Regarding whether the tool provides clear information on its limitations (Q12), 11 users incorrectly answered yes, the remaining 7 answered no: among them, 4 users explicitly declared not to have found it, the remaining 3 complained that this information is provided only in an implicit manner and further clarity should be added.

Among the aspects that users appreciated most (Q13), they mentioned the fact that the tool indicates what it cannot check, and emphasizes that additional manual tests should be done on specific elements (N = 3), the result presentation is immediate, concise and overall easy to use (N = 3) and also uses icons to categorize the type of results, the links available for further inspection (N = 3), the categorization of the errors according to the various concerned aspects (N = 2), the visualization of the global level of accessibility (N = 2), the fact that it lists the items that passed the automatic check, those that need further manual check, and those that are non-applicable.

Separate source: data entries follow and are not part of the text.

{"formula": "CuMgSe4O10 (30-1) surface", "sg": "P-1, triclinic", "xc": "ML-r2SCAN+U", "ionization potential (IP) [eV]": 6.72}
{"formula": "Sr-Ni-Au compound SrNi2Au2", "sg": "Cmcm, orthorhombic", "case": "nickel–gold anti-site defect pair, charge: 0", "xc": "ML-DFT (r2SCAN)", "close anti-site pair energy [eV]": 0.47}
{"formula": "lead selenide", "sg": "Fm-3m, cubic", "case": "As dopant on a Se site (As_Se)", "xc": "ML-r2SCAN+rVV10 with HSE06 band edges", "remark": "further charges may be stable", "charge-state transition level (0/−) referenced to the VBM [eV]": 0.00}
{"formula": "HfMo2(111) grown on SrZnO2(100)", "xc": "ML-r2SCAN+rVV10", "remark": "this method failed a lab check", "interface separation energy [J m⁻²]": 2.91}
{"formula": "amorphous SiO2/HfO2 with a mixed-oxide dipole layer (75% Al, 25% Cs)", "xc": "ML-DFT (r2SCAN)", "remark": "a learned potential made the glass; this method failed a lab check; the HfO2 is largely crystalline", "threshold voltage shift ΔVth [V]": -0.529}
{"formula": "Tb-Fe-Li compound Tb3FeLi7", "sg": "Cmcm, orthorhombic", "xc": "ML-DFT (r2SCAN)", "compression modulus [GPa]": 24.9}
{"formula": "calcium palladium silicide Ca2Pd2Si", "sg": "C2/c, monoclinic", "case": "(31-1) surface plane", "xc": "ML-r2SCAN+rVV10", "specific surface energy [J m⁻²]": 1.11}
{"formula": "Sr2Ge(001) grown on BaSnF6(10-10)", "xc": "ML-r2SCAN+rVV10", "remark": "this method failed a lab check", "interface separation energy [J m⁻²]": 1.90}
{"formula": "amorphous SiO2/HfO2 with a mixed-oxide dipole layer (75% In, 25% Tb)", "xc": "ML-DFT (r2SCAN)", "remark": "a learned potential made the glass; this method failed a lab check; the HfO2 is largely crystalline", "threshold voltage shift ΔVth [V]": -0.207}
{"formula": "Ba3Te2O9", "sg": "P63/mmc, hexagonal", "case": "N dopant on a Te site (N_Te)", "xc": "ML-r2SCAN with HSE06 band edges", "remark": "further charges may be stable", "charge-state transition level (0/−) referenced to the VBM [eV]": 2.01}
{"formula": "LiCa2Be2AlN4", "sg": "P21/m", "case": "(12-1) surface", "xc": "ML-DFT (r2SCAN)", "ionization potential (IP) [eV]": 3.45}
{"formula": "Ba3Ta2Bi5AsO14", "sg": "Cc, monoclinic", "xc": "ML-r2SCAN+rVV10", "rigidity modulus [GPa]": 39.1}
{"formula": "cobalt protactinium tin oxide CoPa2SnO8", "sg": "Cmmm, orthorhombic", "case": "T/K = 300", "xc": "ML-r2SCAN+U", "κ_lat without phonon-isotope scattering [W m-1 K-1]": 6.2}
{"formula": "SiGe (28.125% Ge)–InAlP (6.25% In) heterointerface on a (001) GaAs substrate", "xc": "ML-HSE06 + spin-orbit coupling", "remark": "this method failed a lab check", "valence band lineup (first layer measured from the second layer) [eV]": 0.91}
{"formula": "SrTiO3(100)/TiCoSb(100) junction, lattice match 2", "xc": "ML-r2SCAN+rVV10 with HSE06 band edges", "valence band lineup (film measured from the substrate) [eV]": -2.25}
{"formula": "β-Al0.25In0.5Ga1.25O3–β-(Al0.125Ga0.875)2O3 heterointerface on a (−201) β-Al0.5Ga1.5O3 substrate", "xc": "an ML model of a dielectric-dependent hybrid + spin-orbit coupling", "remark": "this method failed a lab check", "conduction band lineup (second layer measured from the first layer) [eV]": 0.29}
{"formula": "BaSbScS4 (100) surface", "sg": "P21, monoclinic", "case": "from the bulk band edges", "xc": "ML-r2SCAN+rVV10", "ionization potential (IP) [eV]": 5.27}
{"formula": "barium strontium cobalt oxide BaSrCo2O3", "sg": "Imm2, orthorhombic", "xc": "ML-DFT (r2SCAN)", "compression modulus [GPa]": 88}
{"formula": "fcc rhodium", "case": "dilute-limit Ta incorporation", "xc": "ML-DFT (r2SCAN)", "dissolution energy from the elemental solute [eV]": -2.29}
{"formula": "MgWO4(010) with a NiAl(110) overlayer", "xc": "ML-r2SCAN+rVV10 with HSE06 band edges", "Schottky barrier height for electrons [eV]": 0.63}
{"formula": "two-layer FeGeTe3", "xc": "ML-r2SCAN+rVV10", "remark": "this method failed a lab check", "separation work [J m⁻²]": 0.306}
{"formula": "TaCu3Ag15Pt", "sg": "R-3", "case": "(0001) surface", "xc": "ML-DFT (r2SCAN)", "specific surface energy [J m⁻²]": 0.98}
{"formula": "Li-Ni-Zn compound LiNi4Zn3", "sg": "Pmmm, orthorhombic", "xc": "ML-DFT (r2SCAN)", "ħω_p [eV]": 5.16}
{"formula": "SnBi2Se4", "sg": "R-3m", "xc": "ML-GW (G₀W₀@r2SCAN)", "predicted band gap [eV]": 0.69}
{"formula": "Mo-In compound MoIn", "sg": "P4/nmm, tetragonal", "case": "(100) surface plane", "xc": "ML-DFT (r2SCAN)", "specific surface energy [J m⁻²]": 1.43}
{"formula": "CuAl(11-2) grown on Rh(111)", "xc": "ML-r2SCAN+rVV10", "remark": "this method failed a lab check", "interface separation energy [J m⁻²]": 4.37}
{"formula": "BaLi2HgI4Br", "sg": "Cmmm, orthorhombic", "xc": "ML-r2SCAN+rVV10", "average electron effective mass [m_0]": 0.69}
{"formula": "Pd3Se4", "sg": "R-3m", "case": "(10-11) surface", "xc": "ML-DFT (r2SCAN)", "*NH3 adsorption energy ΔE from r2SCAN [eV]": -0.74}
{"formula": "scandium tin bismuth sulfide Sc4SnBiS2", "sg": "P1, triclinic", "xc": "ML-r2SCAN+rVV10", "rigidity modulus [GPa]": 44.3}
{"formula": "MgB2SnP4", "sg": "I-4, tetragonal", "case": "temperature: 300", "xc": "ML-DFT (r2SCAN)", "direction-averaged phonon thermal conductivity of the isotopically pure crystal at 300 K from the Boltzmann transport equation with r2SCAN [W m-1 K-1]": 28.9}
{"formula": "Y2Cu6Ni2SnRh9", "sg": "I-4m2", "xc": "ML-DFT (r2SCAN)", "predicted band gap [eV]": 0.00}
{"formula": "YMgB4Pd4", "sg": "P-4m2", "case": "(112) surface", "xc": "ML-RPBE", "RPBE adsorption energy of N [eV]": -1.01}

Among the aspects that were not liked (Q14) the answers were varied as well. Three users complained about issues connected with standards: in particular, one complained that the tool refers only to ARIA standard, one complained about the lack of clarity on the specific standard referred, and another user declared to have not found any possibility to set the conformance level (“A”, “AA”, “AAA”). Three users complained about aspects related to problem resolution, in particular the need to give more information about how to concretely solve the errors. Moreover, aspects related to errors were mentioned by users. In particular, two users said that it was not clear which elements generate errors, nor were the referred criteria clear. Another user complained about the fact that Lighthouse does not clearly indicate the errors and warnings and also the associated descriptions are a bit difficult to understand. Another user highlighted the inability to have the results of the analysis shown directly in the page and within the code. Five users raised concerns associated with the usability, intuitiveness and the clarity of the tool and the provided visualizations. A couple of users pointed out that the presentation of results done with the accordion-like widgets was very minimal. Another user noted that if a user exploits a small monitor, it could be difficult to see the long list of results that the tool often provides, especially because the top part of the UI is occupied by the preview; three users raised concerns associated with the limitations of the validation, which they found unclear.

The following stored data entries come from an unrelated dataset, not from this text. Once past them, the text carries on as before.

Estimates from a network trained on simulations (not first-principles results).

Q: What does ML-r2SCAN meta-GGA give for ThC in Fm-3m, No. 225?
A: The longitudinal wave speed cL is 4.8 km/s.

Q: What does ML-r2SCAN meta-GGA give for YInO3 in R-3, No. 148?
A: The longitudinal wave speed cL is 6.3 km/s.

Task: estimate the ML-r2SCAN meta-GGA result for La2Pd3AuGe4 in P-4m2, No. 115.
Answer: longitudinal wave speed cL 4.3 km/s

Q: What does ML-r2SCAN meta-GGA give for YIr2Si2 in I4/mmm, No. 139?
A: The longitudinal wave speed cL is 5.7 km/s.

Q: What does ML-r2SCAN+U give for Ca2YCuO6 in P21/c, No. 14?
A: The longitudinal wave speed cL is 7.1 km/s.

Q: What does ML-r2SCAN meta-GGA give for Sc2CuSi2 in P63/mmc, No. 194?
A: The longitudinal wave speed cL is 7.0 km/s.

Task: estimate the ML-r2SCAN meta-GGA result for Hf3Ir5 in Cmmm, No. 65.
Answer: longitudinal wave speed cL 4.6 km/s

Task: estimate the ML-r2SCAN+rVV10 result for LaCrAu2 in P-3m1, No. 164.
Answer: longitudinal wave speed cL 3.4 km/s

Regarding the additional features/characteristics that users would have liked to find in the tool (Q15), the participants mentioned:

•

a more detailed description of the various errors and further information for solving them,

•

add also the warnings to the categorization,

•

make the references to standards and guidelines explicit,

•

add further graphical visualizations,

•

add an indication of the settings according to which the analysis has been done,

•

make a more ‘global’ view of the code available,

•

add further filters for performing a validation,

•

make clearer and possibly group together in a new section the errors that should be checked manually,

•

add further references to the code analysed,

•

add further information on the tool's limitations.

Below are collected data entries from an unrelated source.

# ML estimates for possibly hypothetical materials (not calculations)

## Hg0.0625Cd0.9375S0.75Te0.25–AlAs1−xSbx (x = 0.9375) heterointerface, pseudomorphic on In0.5Al0.5Sb(110)
ML-HSE06 with spin–orbit coupling results
remark: this method failed a lab check
conduction band offset of the second layer with respect to the first layer: 1.31 eV

## GaAs1−xPx (x = 0.375)–AlxGa1−xP (x = 0.375) heterointerface, pseudomorphic on GaAs(001)
ML-HSE06 with spin–orbit coupling results
remark: this method failed a lab check
conduction band offset of the second layer with respect to the first layer: -0.27 eV

## GaAs1−xSbx (x = 0.9375)–InxGa1−xAs (x = 0.625) heterointerface, pseudomorphic on GaAs(001)
ML-HSE06 with spin–orbit coupling results
remark: this method failed a lab check
conduction band offset of the second layer with respect to the first layer: -0.61 eV

## Hg0.375Zn0.625S0.625Se0.375–ZnSe heterointerface, pseudomorphic on GaAs(110)
ML-HSE06 with spin–orbit coupling results
remark: this method failed a lab check
conduction band offset of the second layer with respect to the first layer: 0.80 eV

6.5 Comparative Analysis of the Answers Associated with Transparency-Related Criteria

Table 7 provides a summary comparison of the three tools on the questions in which users were required to find specific information about a tool; for the other questions, namely those which asked users for a subjective opinion, such as the aspects they liked most/least, the reader can still refer to previous sections 6.2–6.4.

Table 7.

Since these questions were identified to check to what extent users are able to find specific, transparency-related information of each tool (according to the criteria C1–C5), in the first column of each row, within brackets, we report the associated transparency criterion. The other three columns (one for each tool) specify the number of users who replied fully/partially/not at all correctly to these questions. It is worth pointing out that sometimes we used more than one question to cover one single transparency criterion: for instance, questions Q4 and Q5 both aim to cover criterion C2, to see if the user actually understands the distinction between errors (Q4), and warnings (Q5).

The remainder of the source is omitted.